Sunday, August 15, 2021

Sidelined

Saturday Leftover Day. 

The New York Herald Tribune had a lot of filler strips in their Sunday sections in the late forties. Various cartoonists (include some who also had their own strips in that same paper) did one tier 'specials' that rarely ran longer than a year. Some were expanded into actual Sunday only half page features, like Irv Spector's Coogy or Gill Fox and Selma Diamond's Jeanie. But most came and went (as interesting as they may have been, like Harvey Kurtzman's Silver Linings). By the fifties this practice stopped, but at that point the (tabloid sized) New York News picked it up. All through the fifties and sixties various fillers were used, but this time each was a half page.

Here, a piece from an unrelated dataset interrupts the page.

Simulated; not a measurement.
{"formula": "SrMg3Ag2", "space_group": "P6/mmm", "property": "plasma frequency and Fermi velocity", "method": {"name": "r²SCAN", "program": "The DFT code and BoltzTraP2 26.3.1", "known_error": "In our tests on 28 metals, its plasma frequencies missed the measured ones by 13% in the median and were mostly too high, most of all in the magnets Fe and FeSn, at 1.7 and 2.6 times the measured."}, "notes": ["BoltzTraP2 interpolated the bands from 1885 irreducible k-points. The sums over the Fermi surface are at 300 K, without spin–orbit coupling. The plasma frequency is Drude's, unscreened. All electrons are taken to have one mean free path λ, which isn't calculated. Correlations that make electrons heavier are left out."], "values": {"plasma_frequency_eV": 4.91, "rms_fermi_velocity_1e5_m_per_s": 7.22, "resistivity_times_mean_free_path_1e-16_ohm_m2": 15.8, "lowest_plasma_frequency_eV": 4.12, "highest_plasma_frequency_eV": 6.21, "resistivity_times_mean_free_path_along_best_axis_1e-16_ohm_m2": 10.5, "resistivity_times_mean_free_path_along_worst_axis_1e-16_ohm_m2": 21.0}, "structure": {"cell": {"a": 10.433, "c": 4.612}, "sites": [["Sr", "1a", 0, 0, 0], ["Sr", "2d", "1/3", "2/3", 0.5], ["Mg", "3f", 0.5, 0, 0], ["Mg", "6k", 0.2999, 0, 0.5], ["Ag", "6l", 0.185, 0.37, 0]], "relaxed_in": "r²SCAN", "starting_structure": "a calculated one from the Alexandria database"}, "ground_state": {"method": "r²SCAN", "program": "dft", "energy_above_hull_meV_per_atom": 0, "magnetic_order": "none"}, "notes_on_the_results": {"notes": ["The plasma frequency is 4.12 eV in the ab plane and 6.21 along c, with a root mean square of 4.91. On their own k-mesh, these sums have 0.43 states per eV and atom at the Fermi level.", "The resistivity times λ is 21.0 × 10⁻¹⁶ Ω m² in the ab plane and 10.5 along c, with a harmonic mean of 15.8."]}, "run_times": {"this_property": ["r²SCAN single point with band energies, 13 runs (18 atoms, 144 k-points): from 12 s (bands at 30 k-points) to 56 s (bands at 320 k-points) on 16 vCPUs (AMD EPYC), summing to 8.1 min.", "BoltzTraP2, band interpolation and Boltzmann transport, 6 runs (18 atoms): from 6 s (10 bands, 30 irreducible k-points) to 40 s (12 bands, 1,885 irreducible k-points) on 4 vCPUs (Intel Xeon), summing to 85 s.", "Together these used 2.3 vCPU-hours."]}}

They included Cindy Wood by Mel Casson, Bibs an' Tucker and later This Man's Army by Henry Arnold, a full cartoon page by Reamer Keller and my personal favorite Bumper To Bumper by Gill Fox. Each arrtist left a stack of these things at the office, which were then used to fill out the issue in case there were less advertisements or in one or two of the editions (there were three, two in the city and one rural) if an advertiser only wanted to be in the other one.

Anyway, that is all a long preamble to show you another homegrown strip, which appeared as a filler in the Seattle Daily Times in the later years of WWII. The artist was the paper's sports artist, who apparently wanted to try and see if he could get something going alongside that. Cute as it was, Picklepuss stayed a filler for a year or so and disappeared without a trace.